I just noticed and fixed an embarrassing bug in my feed generation stylesheet. To save on bytes for a document not really intended for humans anyway, it previously had
<xsl:strip-space elements="*" />
Unfortunately, that did a little too much: it stripped significant whitespace from HTML with back-to-back tags. Tag clusters like
<em>the</em> <a href="foo">bar</a> would be smushed together as in
The solution is awkward:
<xsl:template match="atom:*[ not( self::atom:content or self::atom:summary ) ]/text()[ normalize-space() = '' ]" />
This rule discards all whitespace-only text nodes which are direct children of elements in the Atom namespace – except for
summary elements –, so it doesn’t touch any of the whitespace in HTML content, avoiding the problem.

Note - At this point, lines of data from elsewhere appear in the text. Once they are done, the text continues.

Estimated by a model fitted to DFT

Compound & Space group & System & Theory & Result \\
\hline
aluminum nitride & - & vacancy–Sn defect pair (Va$_\text{N}$–Sn$_\text{Al}$) & ML-estimated HSE06 & binding energy (positive if they attract) (Sn_Al(-1) + v_N(0) → Sn_Al–v_N(-1)) 2.95 eV \\
2H-tungsten diselenide & P6$_3$/mmc & H–Cr defect pair (H$_\text{i}$–Cr$_\text{i}$) & ML-predicted HSE06 & binding energy (positive if they attract) (Cr_i(+1) + H_i(+1) → Cr_i–H_i(+2)) -0.06 eV \\
beta-Ga2O3 & C2/m & N on O's site next to interstitial O & surrogate HSE06 & binding energy (positive if they attract) (N_O(+3) + O_i(+1) → N_O–O_i(+4)) 1.32 eV \\
h-BN & P63/mmc & vacancy of N next to interstitial Ni & estimated HSE06 & binding energy (positive if they attract) (between neutral defects) 2.89 eV \\
diamond cubic Si & Fd-3m & As on Si's site next to La on Si's site & ML-estimated HSE06 & binding energy (positive if they attract) (Fermi level at mid-gap) 0.91 eV \\
hexagonal lanthana & P-3m1 & Y–Fe defect pair (Y$_\text{La}$–Fe$_\text{La}$) & estimated HSE06 & binding energy (positive if they attract) (Fermi level at the conduction band's bottom) -0.02 eV \\
bromellite (beryllium oxide) & - & S–As defect pair (S$_\text{O}$–As$_\text{O}$) & ML-estimated HSE06 & binding energy (positive if they attract) (As_O(+2) + S_O(+1) → As_O–S_O(+3)) 1.11 eV \\
4H-silicon carbide & P6$_3$mc & Li–S defect pair (Li$_\text{i}$–S$_\text{C}$) & ML-predicted HSE06 & binding energy (positive if they attract) (S_C(+2) + Li_i(+1) → S_C–Li_i(+3)) -0.82 eV \\
zinc-blende GaAs & F-43m & In on Ga's site next to Ti on Ga's site & ML-estimated HSE06 & binding energy (positive if they attract) (between neutral defects) 0.02 eV \\
magnesium oxide & - & Sn–Ag defect pair (Sn$_\text{Mg}$–Ag$_\text{Mg}$) & ML-HSE06 & binding energy (positive if they attract) (Ag_Mg(-1) + Sn_Mg(+2) → Ag_Mg–Sn_Mg(+1)) 0.98 eV \\
zinc telluride & - & Hf–Fe defect pair (Hf$_\text{Zn}$–Fe$_\text{Zn}$) & ML-estimated HSE06 & binding energy (positive if they attract) (Fe_Zn(0) + Hf_Zn(0) → Fe_Zn–Hf_Zn(0)) 0.23 eV \\
wurtzite GaN & P63mc & F on N's site next to interstitial C & ML-estimated HSE06 & binding energy (positive if they attract) (Fermi level at the conduction band's bottom) 2.23 eV \\
low quartz (silica) & - & Nb–Li defect pair (Nb$_\text{Si}$–Li$_\text{Si}$) & ML-HSE06 & binding energy (positive if they attract) (between neutral defects) 5.13 eV \\
bixbyite scandia & - & Hf–C defect pair (Hf$_\text{Sc}$–C$_\text{O}$) & surrogate HSE06 & binding energy (positive if they attract) (C_O(0) + Hf_Sc(+1) → C_O–Hf_Sc(+1)) 0.34 eV \\
carbon & Fd-3m & Cl–Mo defect pair (Cl$_\text{i}$–Mo$_\text{C}$) & estimated HSE06 & binding energy (positive if they attract) (Mo_C(0) + Cl_i(0) → Mo_C–Cl_i(0)) 2.29 eV \\
bixbyite In2O3 & Ia-3 & Al on In's site next to interstitial N & ML-estimated HSE06 & binding energy (positive if they attract) (Fermi level at mid-gap) 0.77 eV \\
ordered Hf$_{0.5}$Zr$_{0.5}$O$_2$ & Pc & Sr–Ba defect pair (Sr$_\text{Hf}$–Ba$_\text{Zr}$), ordered alloy & ML-predicted HSE06 & binding energy (positive if they attract) (between neutral defects) 1.03 eV \\
zinc oxide & - & C–Sr defect pair (C$_\text{i}$–Sr$_\text{Zn}$) & ML-HSE06 & binding energy (positive if they attract) (Sr_Zn(0) + C_i(+1) → Sr_Zn–C_i(+1)) 0.19 eV \\
rhombohedral LaAlO3 & R-3c & Fe on La's site next to Nb on La's site & ML-predicted HSE06 & binding energy (positive if they attract) (Fermi level at mid-gap) 0.67 eV \\
monoclinic hafnia & - & Li–H defect pair (Li$_\text{i}$–H$_\text{i}$) & ML-predicted HSE06 & binding energy (positive if they attract) (between neutral defects) 3.36 eV \\
zinc-blende Si$_{0.5}$Ge$_{0.5}$ & - & Be–N defect pair (Be$_\text{i}$–N$_\text{Ge}$), ordered alloy & ML-estimated HSE06 & binding energy (positive if they attract) (between neutral defects) 1.46 eV \\
monoclinic ZrO2 & P21/c & Al on Zr's site next to In on Zr's site & ML-HSE06 & binding energy (positive if they attract) (Al_Zr(+1) + In_Zr(0) → Al_Zr–In_Zr(+1)) 1.46 eV \\
germanium & - & vacancy–Cd defect pair (Va$_\text{Ge}$–Cd$_\text{Ge}$) & estimated HSE06 & binding energy (positive if they attract) (between neutral defects) 1.98 eV \\
gallium phosphide & - & Cr–C defect pair (Cr$_\text{i}$–C$_\text{P}$) & ML-predicted HSE06 & binding energy (positive if they attract) (C_P(-1) + Cr_i(0) → C_P–Cr_i(-1)) 0.26 eV \\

Once I finally switch the feed to Atom 1.0, the rule will get a little bit simpler, because the wrapper
div element dictated in that spec for Text Constructs of
xhtml type means I can drop the
[ not( self::atom:content or self::atom:summary ) ] predicate. But it’ll still be sort of awkward.
I wish various XSLT directives like
xsl:strip-space could use full XPath expressions.

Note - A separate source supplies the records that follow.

Note: every value here is a machine-learned estimate of the named method's result; none was calculated or measured. Some random noise has been added.

For reference, the ML-estimated r²SCAN interface segregation energy (lowest-energy interface site minus semiconductor bulk site) for the Cu (fcc)/Si(110) interface with a substitutional carbon atom (remark: an idealized interface) is about -0.7 eV.
The ML-estimated r²SCAN prediction for the segregation energy (minimum dopant energy over interface sites minus its energy within the semiconductor) of the Ag_i defect at the interface that Si(001) forms with LaCu2 (remark: an idealized interface) is -2.8 eV.
Using ML-estimated r²SCAN, we find that the bulk-to-interface segregation energy for an extra boron atom between lattice sites at the junction of Y3Si5 and Ge(001) (remark: an idealized interface) is about -3.8 eV.
Applied to the manganese interstitial at the Bi/Si(111) interface (remark: an idealized interface), ML-estimated r²SCAN gives the interfacial segregation energy (energy at the preferred interface site, taking the semiconductor interior as zero) as -1.3 eV.
ML-estimated r²SCAN best-site segregation energy for boron at an interstitial site at the plane of contact between V3Ir (relaxed from COD 1523683) and Si(001) (remark: an idealized interface): -3.97 eV.
The value we adopt for the ML-estimated r²SCAN dopant segregation energy (positive if the dopant prefers the semiconductor interior to every interface site) of oxygen at an interstitial site at the YIn (relaxed from COD 1539397)/Si(111) interface (remark: an idealized interface) is -2.27 eV.
Method: ML-estimated r²SCAN; property: energy of segregation (dopant at the optimal interface site minus dopant in the semiconductor); structure: beryllium substituting for Ge placed at the Be (hcp)-on-Ge(110) interface (remark: an idealized interface); value: -0.8 eV.
The short answer is that the ML-estimated r²SCAN segregation energy (energy change on moving the dopant from inside the semiconductor to its most stable interface site) for a substitutional tellurium atom at the interface of TiSi2 (C54) on Ge(110) (remark: an idealized interface) is -2.5 eV.
In ML-estimated r²SCAN, the best-site segregation energy associated with interstitial ruthenium at the plane of contact between HfZn2 and Si(110) (remark: an idealized interface) is -3.4 eV.
Estimated minimum segregation energy (interface minus semiconductor interior, at the most favourable site) for one antimony atom in place of a host Si atom at the buried interface of Li (bcc)-covered SiGe(001) (remark: an idealized interface) (ML-estimated r²SCAN): -0.7 eV.
Question: For a single boron interstitial located at the Si(110)/GdSi boundary (remark: an idealized interface), what is the dopant segregation energy (best interface site relative to the semiconductor interior, negative if the interface is preferred) in ML-estimated r²SCAN? Answer: about -4.08 eV.
Turning to a single carbon interstitial at the interface of Si(110) with an overlayer of Ca5Ge3 (relaxed from COD 1525750) (remark: an idealized interface), the ML-estimated r²SCAN bulk-to-interface segregation energy amounts to about -1.9 eV.
For a system consisting of one manganese atom in an interstitial position at an interface site in the LaCu2/Si(111) stack (remark: an idealized interface), the ML-estimated r²SCAN segregation energy (negative when the best interface site is more stable than a site inside the semiconductor) is -1.2 eV.
Property: segregation energy (dopant energy at the best interface site minus that inside the semiconductor); system: an interstitial palladium atom located at the Si(001)/a-Zr0.6Tm0.4O1.54N0.17 boundary (remark: an idealized interface; a learned potential made the glass); ML-estimated r²SCAN value: -1.4 eV.
The ML-estimated r²SCAN prediction for the segregation energy (minimum dopant energy over interface sites minus its energy within the semiconductor) of an interstitial oxygen atom at the interface between Y (hcp) and SiGe(001) (remark: an idealized interface) is -3.8 eV.
For reference, the ML-estimated r²SCAN dopant segregation energy for the ZrGe/SiGe(001) interface with one nitrogen atom in place of a host Si atom (remark: an idealized interface) is -2.9 eV.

The funny (read: embarrassing) thing is that I spent the better part of a year thinking that a range of aggregators all had the same bug – because after all, the content looks right on my website as viewed with a browser. What was I thinking? Certainly not that since the content on the site is generated by a different script, I might have bug in the shorter one. Talk about a blind spot.
Looking at my feet, I acknowledge that I’m obviously not humble enough yet.